There are three Docker images that, when run, will provide a basic network environment. There is an image to run a single peer, one to run the membersrvc, and one to run both your Node.js application and your chaincode.

8. Fabric boilerplate - The public IBM-Blockchain repo now contains a boilerplate application to help application developers quickly create a network and deploy and app. The network can be spun up locally using Docker containers or through a Bluemix instance of the blockchain service.

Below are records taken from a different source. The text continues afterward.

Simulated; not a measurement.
{"formula": "NaLuSiO4", "space_group": "Pnma", "property": "refractive index and optical absorption", "method": {"name": "r²SCAN by independent particles, moved to HSE06's gap, without excitons, local fields, phonons or spin–orbit coupling", "program": "dft", "known_error": "In our tests on 54 crystals with direct gaps over 1.2 eV, it missed the refractive index measured below the gap by 3% on average, while Abbe numbers were about a quarter too high, and absorption near the edge was often only half the measured."}, "notes": ["r²SCAN puts lutetium's filled 4f level too high, so it may form the valence top here or mix into it, where a real crystal's doesn't.", "The onsets share the error of HSE06's gap. In our tests on 19 crystals other than halides to which it gave over 6 eV, HSE06 missed the measured gap, mostly an edge of absorption, by 0.65 eV on average, and was usually too narrow.", "The remaining notes are on the crystal's structure and ground state.", "The gap in r²SCAN is typically 20 to 30% too narrow, by our tests."], "caution": "Some of these results are doubtful; see the notes after them.", "values": {"refractive_index_at_long_wavelengths": 1.68, "electronic_permittivity": 2.83, "refractive_index_at_589_nm": 1.7, "refractive_index_at_589_nm_by_polarisation": {"along a": 1.71, "along b": 1.7, "along c": 1.68}, "birefringence_at_long_wavelengths": 0.025, "birefringence_at_589_nm": 0.026, "abbe_number": 64, "onset_of_direct_absorption_at_1_per_μm_eV": 6.62, "onset_above_band_gap_eV": 0.48, "onset_of_direct_absorption_at_10_per_μm_eV": 7.94, "direct_absorption_at_589_nm_per_μm": 0, "efficiency_of_an_ideal_solar_cell_0.5_μm_thick_by_direct_absorption_percent": 0.0}, "structure": {"cell": {"a": 11, "b": 6.308, "c": 5.095}, "sites": [["Na", "4a", 0, 0, 0], ["Lu", "4c", 0.2206, 0.25, 0.4977], ["Si", "4c", 0.3996, 0.25, 0.0593], ["O", "4c", 0.0388, 0.25, 0.3355], ["O", "4c", 0.3862, 0.25, 0.7449], ["O", "8d", 0.1729, 0.5496, 0.7016]], "relaxed_in": "r²SCAN", "starting_structure": "a calculated one from the Alexandria database"}, "ground_state": {"method": "r²SCAN", "program": "dft", "energy_above_hull_meV_per_atom": 0, "magnetic_order": "none"}, "notes_on_the_results": {"notes": ["Every transition is moved up by 1.23 eV, which makes the least direct gap 6.20 eV, as in HSE06. The band gap in HSE06 is 6.14 eV, and without phonons nothing is absorbed between the two.", "The transition across r²SCAN's least direct gap, at Γ, is forbidden or nearly so: its Kane energy 2|p|²/m is under 0.01 eV. The first transition at that point whose mean Kane energy is 1 eV or more lies 0.38 eV higher.", "Direct absorption that is under 1 per μm, but can still matter in a thick piece, begins at the least direct gap of 6.20 eV.", "Some polarisation reaches 1 per μm at 6.55 eV, and at 6.93 eV all of them do, a spread of 0.38 eV. By axis, it is first reached at 6.79 eV along a, 6.55 eV along b and 6.93 eV along c.", "Up to 13 eV, the mean ε₂, smoothed by 0.1 eV, has peaks of 4.1 at 9.4 eV and 3.4 at 11.6 eV.", "Spin–orbit coupling, which is left out, narrows the band gap by 0.10 eV, and may move the onsets by as much.", "The remaining notes are on the crystal's structure and ground state.", "Learned potentials relaxed some other structures of this formula and put them higher, and DFT didn't calculate them, so one may still be lower."]}, "run_times": {"this_property": ["HSE06 single point with band energies (28 atoms, 18 k-points, bands at 6 k-points): 45 s on 16 vCPUs (Intel Xeon).", "r²SCAN single point with independent-particle optics (28 atoms, 48 k-points, 24-point k-mesh for the optics, 223 bands, k·p interpolation between the k-points): 3.8 min on 4 vCPUs (Intel Xeon).", "r²SCAN single point with independent-particle optics (28 atoms, 48 k-points, 1 k-point for the optics, 71 empty bands): 41 s on 4 vCPUs (Intel Xeon).", "Together these used 30 vCPU-minutes."]}}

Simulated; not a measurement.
{"formula": "Cd2TeSe", "space_group": "R3m", "property": "quasiparticle band gap", "method": {"name": "G₀W₀ from r²SCAN, without phonons or spin–orbit coupling, but for the values that name the coupling", "program": "dft", "known_error": "In our tests on 16 semiconductors with heavy atoms, none an oxide, G₀W₀ from r²SCAN missed the measured band gap by 0.2 eV on average without spin–orbit coupling, and by 0.13 with it."}, "notes": ["For the gap with spin–orbit coupling, each band edge is moved as the coupling moves it in r²SCAN.", "The DFT code gives the quasiparticle levels, and our own scripts extrapolate them in plane waves and k-points and interpolate them onto a denser mesh of k-points."], "structure": {"cell": {"a": 4.462, "c": 21.862}, "sites": [["Cd", "3a", 0, 0, 0], ["Cd", "3a", 0, 0, 0.4894], ["Te", "3a", 0, 0, 0.6184], ["Se", "3a", 0, 0, 0.1207]], "relaxed_in": "r²SCAN+rVV10", "starting_structure": "a calculated one from the Alexandria database"}, "values": {"band_gap_eV": 1.3, "gap_type": "direct", "valence_top_at": "Γ", "conduction_bottom_at": "Γ", "least_direct_gap_eV": 1.3, "numerical_error_eV": 0.07, "quasiparticle_weight_at_valence_top": 0.77, "quasiparticle_weight_at_conduction_bottom": 0.79, "gap_between_the_same_states_in_r²SCAN_eV": 0.67, "gap_between_the_same_states_with_bare_exchange_eV": 5.8, "band_gap_with_spin_orbit_eV": 1.05, "least_direct_gap_with_spin_orbit_eV": 1.05}, "ground_state": {"method": "r²SCAN+rVV10", "program": "dft", "energy_above_hull_meV_per_atom": 19, "band_gap_eV": 0.62, "band_gap_with_spin_orbit_eV": 0.37, "magnetic_order": "none"}, "notes_on_the_results": {"notes": ["G₀W₀ starts from r²SCAN without rVV10, whose gap on this structure is 0.67 eV.", "On 256 k-points, with the screening and the empty bands cut off at 100 eV, G₀W₀'s gap is an unconverged 1.17 eV. Extrapolating the mesh, from 128 and 256 points, changes that by +0.05 eV. Extrapolating the basis, by runs with harder PAW files and cutoffs of up to 400 eV on a coarser mesh, and by a remainder that is fitted to higher cutoffs in small cells, changes it by +0.09 eV. The numerical error is about ±0.07 eV, mostly from the basis."]}, "run_times": {"this_property": ["G₀W₀@r²SCAN quasiparticle energies with their ground state, 4 runs (4 atoms): from 7 s (4 k-points, 321 bands, 100 eV screening cutoff) to 29 s (4 k-points, 1,232 bands, 260 eV screening cutoff) on 4 vCPUs (AMD EPYC), summing to 71 s.", "G₀W₀@r²SCAN quasiparticle energies with their ground state, 3 runs (4 atoms): from 20 s (128 k-points, 321 bands, 100 eV screening cutoff) to 43 s (256 k-points, 321 bands, 100 eV screening cutoff) on 16 vCPUs (AMD EPYC), summing to 94 s.", "r²SCAN+rVV10 single point with band energies, 2 runs (4 atoms, 196 k-points): 7 s (bands at 12 k-points) and 8 s (bands at 15 k-points) on 4 vCPUs (AMD EPYC).", "r²SCAN single point, 2 runs (4 atoms): 4 s (108 k-points) and 9 s (338 k-points) on 4 vCPUs (AMD EPYC).", "r²SCAN single point with band energies, 2 runs (4 atoms, 196 k-points): 7 s (bands at 3 k-points) and 12 s (bands at 98 k-points) on 4 vCPUs (AMD EPYC).", "r²SCAN+SOC single point with band energies (4 atoms, 108 k-points, with a search for the band edges over many further k-points): 9 s on 16 vCPUs (AMD EPYC).", "Together these used 35 vCPU-minutes."]}}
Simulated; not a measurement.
{"formula": "La5ZnSi3", "space_group": "P-62m", "property": "Bader charges", "method": {"name": "r²SCAN, with Bader's analysis of the density", "program": "our DFT code", "known_error": "In our tests on over 100 crystals, our DFT code's and VASP's mean charges of an element differed by 0.01 e in the median, and by about 0.3 e at most, in perchlorates, where our DFT code's match a calculation with all the electrons."}, "notes": ["Sites are numbered by element in the order of the structure's list, and are given only where an element's atoms differ by 0.05 e or more.", "A Bader charge is not an oxidation state: in a salt it's usually smaller, and in an alloy it also counts how the atoms share the space.", "Our own script averages the atoms' charges, and gives any maximum of the density on a bond between two like atoms of a non-metal or metalloid to those atoms.", "Electrons between the atoms, as in an electride, count as an atom's unless the density has a maximum there.", "The remaining notes are on the crystal's structure and ground state.", "r²SCAN can give a metal moments that are too large, or that the real one lacks, and can choose the wrong order."], "structure": {"cell": {"a": 9.238, "c": 6.709}, "sites": [["La", "3f", 0.2686, 0, 0], ["La", "3g", 0.6997, 0, 0.5], ["La", "4h", "1/3", "2/3", 0.2339], ["Zn", "2e", 0, 0, 0.3004], ["Si", "3f", 0.6199, 0, 0], ["Si", "3g", 0.3591, 0, 0.5]], "relaxed_in": "r²SCAN", "starting_structure": "a guess, made by putting other elements into another crystal's structure, and relaxing or resizing it with learned potentials"}, "values": {"mean_charges_e": {"La": 1.2, "Zn": -0.6, "Si": -1.8}, "charges_of_unlike_sites_e": {"La1": 1.34, "La2": 1.26, "La3": 1.05, "Si1": -1.85, "Si2": -1.76}, "mean_basin_volumes_Å3": {"La": 24.8, "Zn": 23.2, "Si": 33.5}}, "ground_state": {"method": "r²SCAN", "program": "our DFT code", "energy_above_hull_meV_per_atom": 102, "magnetic_order": "ferromagnetic"}, "notes_on_the_results": {"notes": ["The remaining notes are on the crystal's structure and ground state.", "The crystal's relaxation began in space group P6_3/mcm with 18 atoms in the primitive cell, and didn't keep that symmetry."]}, "run_times": {"this_property": ["Our DFT code, r²SCAN single point with Bader charges (36 atoms, 144 k-points, spin-polarised): 7.5 min on 16 vCPUs (Intel Xeon)."]}}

9. Fabric v0.6 provides the ability to dynamically register and enroll users with attributes through the hfc SDK. See asset-mgmt-with-dynamic-roles.js as an example. The hfc SDK previously allowed you to dynamically enroll users, but these users were already registered and aligned with attributes/affiliations hardcoded in the membersrvc.yml. Now a user with registrar authority can register and enroll unique users to the network. See the following code snippets as an example of dynamic registration:

// call the registerAndEnroll function to add a unique user to the network
// (i.e. a user not present in the membersrvc.yml)
// below we see "assigner2" being registered and enrolled with two unique
// attributes - a 'role' with the value of 'client' and an 'account' with the
// value of 'aliceAccount'
console.log("enrolling alice2 ...");
registerAndEnroll("alice2",[{name:'role',value:'client'},{name:'account',value:aliceAccount}], function(err,user) {
  if (err) return cb(err);
  alice = user;
// define the funtion
function registerAndEnroll(name, attrs, cb) {
    console.log("registerAndEnroll name=%s attrs=%j",name,attrs);
    var registrationRequest = {
         roles: [ 'client' ],
         enrollmentID: name,
         affiliation: "bank_a",
         attributes: attrs
    };
    chain.registerAndEnroll(registrationRequest,cb);
}